From my own professional experience, I'd say it's got more to do with the artificial delivery constraints that come with the mandatory annual and quarterly financial reporting of publicly traded companies. They announce their yearly results to the market and next years IT budget is broadly defined as a portion of the previous year's profits.
Everything is planned & tracked as a portion of an arbitrary 12-month time frame & the internal politics means each department are competing for funds on a "use-it-or-lose-it" basis. If you've never sat in on department/geography/company-wide governance forums where they agree next year's "change management" budget, the basic format is you present a business case & cost forecast based on FTEs over the expected duration of the project, all the mandatory regulatory compliance projects get approved automatically and the remainder of the budget is set based on how well each middle-manager can defend the interest of their department.

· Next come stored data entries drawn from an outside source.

{"formula": "Hf3FeC", "sg": "Cmcm, #63", "xc": "ML-DFT-r2SCAN", "plasma frequency [eV]": 2.15}
{"formula": "In12Fe3MoC2", "sg": "P-3m1", "xc": "ML-DFT-r2SCAN", "plasma frequency [eV]": 2.82}
{"formula": "Th3Al3Ag3Sn6W5", "sg": "P4mm, #99", "xc": "ML-DFT-r2SCAN", "plasma frequency [eV]": 2.58}
{"formula": "Y2AuAl4Ge2", "sg": "I4/mmm", "xc": "ML-DFT-r2SCAN", "plasma frequency [eV]": 3.95}
{"formula": "Zr4Au2In5", "sg": "P2/m, #10", "xc": "ML-DFT-r2SCAN", "plasma frequency [eV]": 2.73}
{"formula": "Sr10Zn3Ge10Au2", "sg": "P3m1, #156", "xc": "ML-DFT-r2SCAN", "plasma frequency [eV]": 1.91}
{"formula": "Mg4GaFeBi", "sg": "I-4m2, #119", "xc": "ML-r2SCAN+rVV10", "plasma frequency [eV]": 2.73}
{"formula": "V3W2Mo3", "sg": "Immm, #71", "xc": "ML-DFT-r2SCAN", "plasma frequency [eV]": 6.67}
{"formula": "Hf15Sc15Ge32Pt2", "sg": "Amm2, #38", "xc": "ML-DFT-r2SCAN", "plasma frequency [eV]": 2.59}
{"formula": "HfPtNAs", "sg": "P-3m1, #164", "xc": "ML-DFT-r2SCAN", "plasma frequency [eV]": 4.56}
{"formula": "AgHg7As16", "sg": "P1, #1", "xc": "ML-r2SCAN+rVV10", "plasma frequency [eV]": 1.81}
{"formula": "LaIr", "sg": "P63/mmc, #194", "xc": "ML-DFT-r2SCAN", "plasma frequency [eV]": 3.31}
{"formula": "Co4Rh", "sg": "I4/m", "xc": "ML-DFT-r2SCAN", "plasma frequency [eV]": 6.43}
{"formula": "Ca10SbPRh4Au4", "sg": "Cm", "xc": "ML-DFT-r2SCAN", "plasma frequency [eV]": 2.23}
{"formula": "Zr3Mn8Al", "sg": "P3m1", "xc": "ML-DFT-r2SCAN", "plasma frequency [eV]": 1.26}
{"formula": "LaMgIrGe2", "sg": "I-4m2, #119", "xc": "ML-DFT-r2SCAN", "plasma frequency [eV]": 3.37}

They have a final number for total approved spend & approve as many projects as they who's forecast cost fits into that, Tetris-style, with a flat 20% contingency spread across everything to account for the fact that historically, trying to plan in this way is so inaccurate that it's basically a series of pseudo-random guesses. It's worth noting that even stuff badged as "Agile" is funded & budgeted for in this way.
Every programme I've been involved with has had some variation on "we can't start work on X in that month, because it won't finish until February and will cannibalise part of my budget for next year".
Unfortunately, given the economic & political status quo this problem is impossible to solve (but for the libertarians reading this, an interesting example of the 'higher order' unintended consequences of sincerely designed industry regulation.